The rec league is in many ways like a bloodsoaked Darwinian social experiment.

Due to the impossible task of evaluating new, unfamiliar teams, league organizers have no choice but to handle the insertion of these teams as a realtime assessment. Consequently, newcomers are usually placed in a skill division that is no more than a best guess. Imagine if you had never seen a wolf before, and upon adopting one, opted to keep it in a pen with your goats. They’re roughly the same size, hairy, with four legs. A reasoned but wholly uninformed guess just slaughtered all your goats. And just when you figure out where the wolf ought to be kept, a lion shows up looking for a home.

Add to this the spotty reliability of recreational players, and you occasionally have games so severely lopsided it’s hard to watch. In fact, teams that are too often the goat usually go extinct altogether. Natural selection is a brutal judge.

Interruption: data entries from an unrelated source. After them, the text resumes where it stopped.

transition-state theory with Eckart tunneling on ωB97M-V//ωB97X-D3(BJ) predicts that the gas-phase reaction HF + SiH3OSiOSiH3 → SiHF(OSiH3)2 (second reactant: a molecular model of a twofold Si, which is a silylene; surface modeled: silica) (remark: not checked against measurements) has a log10 of the rate constant in cm³ molecule⁻¹ s⁻¹ (100 °C, high-pressure limit) of -21.7, a log10 of the rate constant in cm³ molecule⁻¹ s⁻¹ (200 °C, high-pressure limit) of -19.9, a log10 of the rate constant in cm³ molecule⁻¹ s⁻¹ (300 °C, high-pressure limit) of -18.7 and a log10 of the rate constant in cm³ molecule⁻¹ s⁻¹ (400 °C, high-pressure limit) of -17.8.
transition-state theory with Eckart tunneling on r²SCAN-D4//ωB97X-D3(BJ) (ωB97X-V for some structures) gives the gas-phase reaction MoOF4 + SiF(OSiH3)3 → Mo(OSi(OSiH3)3)F5 (second reactant: a molecular model of a fluoride; surface modeled: silica) (remark: not checked against measurements) a log10 of the rate constant in cm³ molecule⁻¹ s⁻¹ (100 °C, high-pressure limit) of -30.7, a log10 of the rate constant in cm³ molecule⁻¹ s⁻¹ (200 °C, high-pressure limit) of -27.5, a log10 of the rate constant in cm³ molecule⁻¹ s⁻¹ (300 °C, high-pressure limit) of -25.5 and a log10 of the rate constant in cm³ molecule⁻¹ s⁻¹ (400 °C, high-pressure limit) of -24.0.
transition-state theory with Eckart tunneling on PW6B95-D3(BJ)//ωB97X-D3(BJ) predicts that the gas-phase formation of HfCl3I and SiH2ClI from HfCl4 and SiH2I2 via ligand exchange (remark: not checked against measurements) has a log10 of the rate constant in cm³ molecule⁻¹ s⁻¹ (100 °C, high-pressure limit) of -25.0, a log10 of the rate constant in cm³ molecule⁻¹ s⁻¹ (200 °C, high-pressure limit) of -22.8, a log10 of the rate constant in cm³ molecule⁻¹ s⁻¹ (300 °C, high-pressure limit) of -21.4 and a log10 of the rate constant in cm³ molecule⁻¹ s⁻¹ (400 °C, high-pressure limit) of -20.4.
transition-state theory with Eckart tunneling on r²SCAN-D4//ωB97X-D3(BJ) gives the gas-phase formation of SiCl3CH2CH3 and Zn(C2H5)Cl from SiCl4 and Zn(C2H5)2 via ligand exchange (remark: not checked against measurements) a log10 of the rate constant in cm³ molecule⁻¹ s⁻¹ (100 °C, high-pressure limit) of -27.5, a log10 of the rate constant in cm³ molecule⁻¹ s⁻¹ (200 °C, high-pressure limit) of -24.9, a log10 of the rate constant in cm³ molecule⁻¹ s⁻¹ (300 °C, high-pressure limit) of -23.2 and a log10 of the rate constant in cm³ molecule⁻¹ s⁻¹ (400 °C, high-pressure limit) of -21.9.
transition-state theory with Eckart tunneling on CCSD(T)//ωB97X-D3(BJ) gives the gas-phase formation of BHCl2 and SiHCl3 from BCl3 and SiH2Cl2 via ligand exchange (remark: not checked against measurements) a log10 of the rate constant in cm³ molecule⁻¹ s⁻¹ (100 °C, high-pressure limit) of -29.0, a log10 of the rate constant in cm³ molecule⁻¹ s⁻¹ (200 °C, high-pressure limit) of -25.9, a log10 of the rate constant in cm³ molecule⁻¹ s⁻¹ (300 °C, high-pressure limit) of -23.9 and a log10 of the rate constant in cm³ molecule⁻¹ s⁻¹ (400 °C, high-pressure limit) of -22.5.
transition-state theory with Eckart tunneling on PBE0-D3(BJ)//ωB97X-D3(BJ) predicts that the protonolysis reaction TiI4(g) + N2H4(g) → Ti(NH2NH)I3(g) + HI(g) (remark: the same calculation in ωB97M-V missed its lab check on rates; overstated, as the saddle lies below the reactants) has a log10 of the rate constant in cm³ molecule⁻¹ s⁻¹ (100 °C, high-pressure limit) of -10.7, a log10 of the rate constant in cm³ molecule⁻¹ s⁻¹ (200 °C, high-pressure limit) of -11.4, a log10 of the rate constant in cm³ molecule⁻¹ s⁻¹ (300 °C, high-pressure limit) of -11.9 and a log10 of the rate constant in cm³ molecule⁻¹ s⁻¹ (400 °C, high-pressure limit) of -12.2.
transition-state theory with Eckart tunneling on r²SCAN-D4//ωB97X-D3(BJ) gives the vapor-phase conversion of NbCl5 and CH3 into NbCl4 and CH3Cl by an abstraction mechanism (remark: not checked against measurements) a log10 of the rate constant in cm³ molecule⁻¹ s⁻¹ (100 °C, high-pressure limit) of -13.5, a log10 of the rate constant in cm³ molecule⁻¹ s⁻¹ (200 °C, high-pressure limit) of -13.2, a log10 of the rate constant in cm³ molecule⁻¹ s⁻¹ (300 °C, high-pressure limit) of -13.0 and a log10 of the rate constant in cm³ molecule⁻¹ s⁻¹ (400 °C, high-pressure limit) of -12.9.
transition-state theory with Eckart tunneling on r²SCAN-D4//ωB97X-D3(BJ) gives the gas-phase formation of BHCl2 and SiH3SiH2Cl from BCl3 and Si2H6 via ligand exchange (remark: not checked against measurements) a log10 of the rate constant in cm³ molecule⁻¹ s⁻¹ (100 °C, high-pressure limit) of -27.2, a log10 of the rate constant in cm³ molecule⁻¹ s⁻¹ (200 °C, high-pressure limit) of -24.4, a log10 of the rate constant in cm³ molecule⁻¹ s⁻¹ (300 °C, high-pressure limit) of -22.5 and a log10 of the rate constant in cm³ molecule⁻¹ s⁻¹ (400 °C, high-pressure limit) of -21.2.
transition-state theory with Eckart tunneling on PW6B95-D3(BJ)//ωB97X-D3(BJ) predicts that the gas-phase silylation Cu(iPr-amd) + Si2H6 → Cu(SiH3) + SiH3N(C(CH3)(NCH(CH3)2))(CH(CH3)2) (iPr-amd: N,N'-diisopropylacetamidinate) (remark: not checked against measurements; overstated, as the saddle lies below the reactants) has a log10 of the rate constant in cm³ molecule⁻¹ s⁻¹ (100 °C, high-pressure limit) of -10.0, a log10 of the rate constant in cm³ molecule⁻¹ s⁻¹ (200 °C, high-pressure limit) of -11.0, a log10 of the rate constant in cm³ molecule⁻¹ s⁻¹ (300 °C, high-pressure limit) of -11.8 and a log10 of the rate constant in cm³ molecule⁻¹ s⁻¹ (400 °C, high-pressure limit) of -12.3.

I have personally suffered through a savage attack (losing by 10) and have had the sadistic pleasure of winning by 20. As good as you think you are, there is a team somewhere in your past or future that will tear out your guts like a National Geographic documentary. The good news is, sooner or later, we all get to be the goatslayer.

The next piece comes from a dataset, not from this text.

First-principles data

| Formula | Symmetry | Functional | Remark | Energy relative to the composition-weighted average of Cd4SSeTe2 and Zn4SSeTe2 in their R3m forms [meV atom⁻¹] |
|---|---|---|---|---|
| ZnCd7S2Se2Te4 | Pm | HSE03 | doubtful: it includes the strain energy of another functional's geometry | -2.398 |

We ran PET-MAD-S 1.6 (machine-learned potential) on V_Au^{0} in Au1 Pd1 Pt4 (P4/mmm) (24-atom supercell, referenced to the pure elements) and found that its energy of formation is 0.82 eV.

[Anecdotally, I just realized I once played for a team whose mascot was a goat. And we lost a lot.]

—–

There is a tiny nation in the world of soccer of which many of us are citizens: The Recreation League. Far from Old Trafford, papparazzi, and highlight reels, you’ll find me playing co-ed, open age group, in a middle tier division, in Columbus, Ohio. In the grand soccer scheme, my team hardly exists. There is no cup for us. We have no fans, no salary, no recognition, and no respect outside our microcosm. But what is inside the microcosm is what Rec Rules is about—a regular look inside the American recreation league culture.